When it comes to book prizes, emotional tampering is common. A judge for the Booker Prize once threatened to jump out of a window if Paul Scott's novel Staying On didn't win Britain's top fiction award. It won.
When Federico Andahazi won Argentina's top literary prize, the Fortabat, the wealthy, 72-year-old 'cement heiress' who sponsors the award, Amalia Locrosse de Fortabat, became incensed to learn the winning novel concerned the 'discovery' of the clitoris. She denounced Mr. Andahazi as "communist porn artist."; The Argentinian prize ceremony was cancelled. The jury stood its ground. The winner's cheque for $16,000 was reportedly slipped under Mr. Andahazi's door. His sales skyrocketed.
When she was judging the Roderick Haig-Brown Prize for 1987, Ann Haig-Brown, the author's widow, threatened the other two judges and the organizers by saying she would come to Vancouver and personally denounce the procedures if a certain journalist, whose book was less than flattering to her husband but was favoured to win by the other two judges, was given the Haig-Brown Prize. Intimidated by this fierce opposition, the two other judges reneged on their decision and the prize that year ended up going to an American who was technically ineligible because she wasn't a B.C. resident.
It's an imperfect world.

Judges for the B.C. Book Prizes need no longer fear tantrums or bullying. A simple mathematical system, in place since 1992, now accords points to each judge's top five picks. No fisticuffs or filibusters, just fairness.

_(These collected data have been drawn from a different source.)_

Estimates, from a fitted model

# ML-estimated elastic constant C44 [GPa]; ML-estimated hardness [GPa]; ML-estimated heat conductivity [W/mK]
Ag0.82Ge0.18: 30.3 2.57 45.5
Ni2.0644Cu0.8848Al0.9088Be0.142: 118 4.25 63
CBr3: 4.43 0.74 1.53
Mo3Sb6.9Bi0.1: 68 4.10 4.91
Sn0.1Pb0.9S: 23.4 0.68 1.09
germanium carbide: 178 24.4 536
Ge5OsPt6: 40.8 5.3 6.5
Ba2La2ZnTe2O12 [R-3, no. 148]: 47.2 5.5 1.62
PbMg0.5Nb0.5O3: 72 6.0 1.61
Tm3Ga5O12: 93 13.9 7.0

This year's judges for the Haig-Brown Regional Prize panel are former head of UBC Special Collections Anne Yandle; longtime host of Radio Canada in Vancouver, Elizabeth Roux; and former Edmonton Journal books editor Lynne Van Luven, Director of Professional Writing at UVic's Department of Writing.

On the Ethel Wilson Fiction Prize panel are UVic Bookstore manager Sarah Harvey; founding co-publisher of Rungh magazine, Zool Suleman; and last year's recipient Marilyn Bowering, whose novel Visible Worlds is appearing in American, British, Finnish, Greek and German editions. Bowering's Collected Poems project, with a CD, will appear from BeachHolme.

On the non-fiction panel are former Province editor Geoffrey Molyneux; coastal author Vicki Jensen; and New Society author Don Gayton, winner of the 1997 National Outdoor Book Award. Gayton, who lives in Nelson, is now working on a new book about the land-locked Kokanee for New Star's Transmontanus series, plus he's completing a collection of nature-related short stories to be called Man Facing West.

Dorothy Livesay Poetry Prize judges are poet Sandy Shreve, coordinator of the Poetry in Transit project; award-winning poet and fiction writer George McWhirter, former chair of UBC's Creative Writing Dept.; and award-winning poet, editor, critic and BCBW columnist Gary Geddes.

Sheila Egoff Children's Prize judges are Richmond librarian Andreé Duval, chair of YACS (Young Adult and Children's Services division of the BCLA); former bookseller Ruth Meta, coordinator of the second annual Spread The Word literary celebration in Strathcona; and Nanaimo-based Native Studies educator Ellen White, author of Kwulasulwut, Stories From The Coast Salish.

The winning publisher and author of the Bill Duthie B.C. Booksellers' Choice award are selected by a ballot sent to the membership of the B.C. Booksellers Association.